GOAL OF THE EXERCISE: According to the text on lock-free training alongside vLLM inference, how long, in tokens, are the short decision segments used for context-frozen training?

TEXT SHOWN:
□ □ □ □ □
With sparse updates and few processors, ε ≈ 1 and the rate matches
standard SGD.

The "nearly optimal" means the convergence rate is within a constant
factor of serial SGD — the parallelism costs almost nothing in terms
of convergence quality.

## Practical implications for our system

### 1. No pause needed

vLLM inference reads weights while Apollo writes them. The convergence
guarantee holds because our gradient updates are sparse (each training
example only generates meaningful gradients for a small fraction of
the 27B parameters).

### 2. No lock needed

Not even a mutex. The worst case (vLLM reads mid-write) produces one
token from a partially-updated model. The next token uses the fully-
updated model. There is no accumulation of error — each inference step
is independent.

### 3. Training can be continuous

Not batched nightly, not time-multiplexed. The Apollo daemon can
process training examples as they arrive, updating weights
continuously. vLLM never pauses, never notices.

### 4. The sparsity comes for free

Context-frozen training on short decision segments (50-256 tokens)
naturally produces sparse gradients. Most weights are near-zero
gradient because only a small fraction of the model is "active" for
any given short sequence. This satisfies HOGWILD's sparsity condition
without any special engineering.

## Connection to Apollo

Apollo's channel-wise scaling further helps convergence in the
concurrent setting. Because the scaling factors are computed per
channel (not per element), the update pattern has additional structure
that reduces the effective conflict rate between the training writer
and the inference reader.
□ □ □ □ □
INFORMATION SHOWN:
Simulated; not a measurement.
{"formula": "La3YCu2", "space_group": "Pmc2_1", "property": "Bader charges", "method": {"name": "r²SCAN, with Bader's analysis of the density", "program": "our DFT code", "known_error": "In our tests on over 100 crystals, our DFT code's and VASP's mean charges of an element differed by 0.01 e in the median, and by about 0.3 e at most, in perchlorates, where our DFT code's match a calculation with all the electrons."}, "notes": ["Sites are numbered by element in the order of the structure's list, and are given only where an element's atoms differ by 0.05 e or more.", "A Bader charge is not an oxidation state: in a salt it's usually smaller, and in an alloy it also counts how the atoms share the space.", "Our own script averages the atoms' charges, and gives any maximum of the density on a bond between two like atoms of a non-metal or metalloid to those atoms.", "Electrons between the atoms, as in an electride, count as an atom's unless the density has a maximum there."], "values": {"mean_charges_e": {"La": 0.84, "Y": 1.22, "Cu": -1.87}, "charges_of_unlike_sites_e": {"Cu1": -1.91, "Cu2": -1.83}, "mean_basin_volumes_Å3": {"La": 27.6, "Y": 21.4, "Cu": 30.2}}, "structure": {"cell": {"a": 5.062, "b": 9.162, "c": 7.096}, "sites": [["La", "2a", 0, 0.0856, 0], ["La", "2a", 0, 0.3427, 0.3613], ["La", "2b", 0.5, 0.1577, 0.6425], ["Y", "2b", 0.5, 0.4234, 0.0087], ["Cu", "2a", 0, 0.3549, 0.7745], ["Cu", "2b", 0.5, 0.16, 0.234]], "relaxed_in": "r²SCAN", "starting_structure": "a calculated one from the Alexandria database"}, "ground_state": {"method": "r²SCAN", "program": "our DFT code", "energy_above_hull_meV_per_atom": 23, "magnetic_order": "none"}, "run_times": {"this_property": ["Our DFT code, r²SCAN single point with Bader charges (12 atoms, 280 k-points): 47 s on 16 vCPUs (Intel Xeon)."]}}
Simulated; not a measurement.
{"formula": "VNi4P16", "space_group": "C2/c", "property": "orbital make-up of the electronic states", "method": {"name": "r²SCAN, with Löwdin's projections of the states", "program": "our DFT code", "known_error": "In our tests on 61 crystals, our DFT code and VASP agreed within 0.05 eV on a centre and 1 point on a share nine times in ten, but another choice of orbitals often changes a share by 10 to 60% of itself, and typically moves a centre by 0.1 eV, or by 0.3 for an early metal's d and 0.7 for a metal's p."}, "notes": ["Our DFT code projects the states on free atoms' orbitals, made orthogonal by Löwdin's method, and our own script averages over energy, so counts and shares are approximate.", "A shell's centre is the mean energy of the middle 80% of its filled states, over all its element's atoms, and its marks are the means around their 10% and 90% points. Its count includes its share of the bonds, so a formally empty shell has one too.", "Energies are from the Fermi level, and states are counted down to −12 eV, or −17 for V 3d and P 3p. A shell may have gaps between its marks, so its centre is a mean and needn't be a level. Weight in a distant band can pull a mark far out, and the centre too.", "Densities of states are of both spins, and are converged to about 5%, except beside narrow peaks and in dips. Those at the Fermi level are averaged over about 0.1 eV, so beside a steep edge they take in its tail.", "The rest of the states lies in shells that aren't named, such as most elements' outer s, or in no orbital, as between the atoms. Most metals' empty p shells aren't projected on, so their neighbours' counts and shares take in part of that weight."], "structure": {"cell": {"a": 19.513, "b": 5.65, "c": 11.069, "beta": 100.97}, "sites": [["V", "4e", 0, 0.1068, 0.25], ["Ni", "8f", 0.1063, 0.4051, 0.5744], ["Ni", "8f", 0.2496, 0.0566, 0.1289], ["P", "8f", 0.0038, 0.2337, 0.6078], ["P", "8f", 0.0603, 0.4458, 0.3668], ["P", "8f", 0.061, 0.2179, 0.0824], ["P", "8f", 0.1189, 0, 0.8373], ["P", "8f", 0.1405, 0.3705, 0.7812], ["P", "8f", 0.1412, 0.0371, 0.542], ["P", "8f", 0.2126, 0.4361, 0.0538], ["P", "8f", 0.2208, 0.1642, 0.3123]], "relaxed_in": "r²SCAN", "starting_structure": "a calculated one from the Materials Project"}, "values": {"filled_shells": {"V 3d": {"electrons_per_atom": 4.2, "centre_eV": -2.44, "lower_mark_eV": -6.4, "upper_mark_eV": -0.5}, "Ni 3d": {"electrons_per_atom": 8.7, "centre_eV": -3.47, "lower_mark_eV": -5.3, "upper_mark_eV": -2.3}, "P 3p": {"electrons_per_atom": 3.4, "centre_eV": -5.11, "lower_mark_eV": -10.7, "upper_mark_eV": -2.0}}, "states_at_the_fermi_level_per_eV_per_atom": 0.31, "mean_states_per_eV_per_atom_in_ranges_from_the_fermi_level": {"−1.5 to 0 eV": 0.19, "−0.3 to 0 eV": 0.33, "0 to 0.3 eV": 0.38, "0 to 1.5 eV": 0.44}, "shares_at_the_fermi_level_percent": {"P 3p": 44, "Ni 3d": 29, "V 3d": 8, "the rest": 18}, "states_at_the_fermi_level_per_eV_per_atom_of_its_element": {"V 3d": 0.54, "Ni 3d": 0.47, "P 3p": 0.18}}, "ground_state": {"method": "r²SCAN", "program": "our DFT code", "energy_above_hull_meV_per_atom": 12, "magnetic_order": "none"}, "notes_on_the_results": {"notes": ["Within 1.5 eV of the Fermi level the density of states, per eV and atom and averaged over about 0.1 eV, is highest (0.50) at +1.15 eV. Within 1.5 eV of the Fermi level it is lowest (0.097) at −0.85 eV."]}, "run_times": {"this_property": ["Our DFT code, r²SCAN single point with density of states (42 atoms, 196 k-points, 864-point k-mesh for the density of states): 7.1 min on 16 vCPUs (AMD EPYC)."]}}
□ □ □ □ □
TASK SOLUTION: 50-256 tokens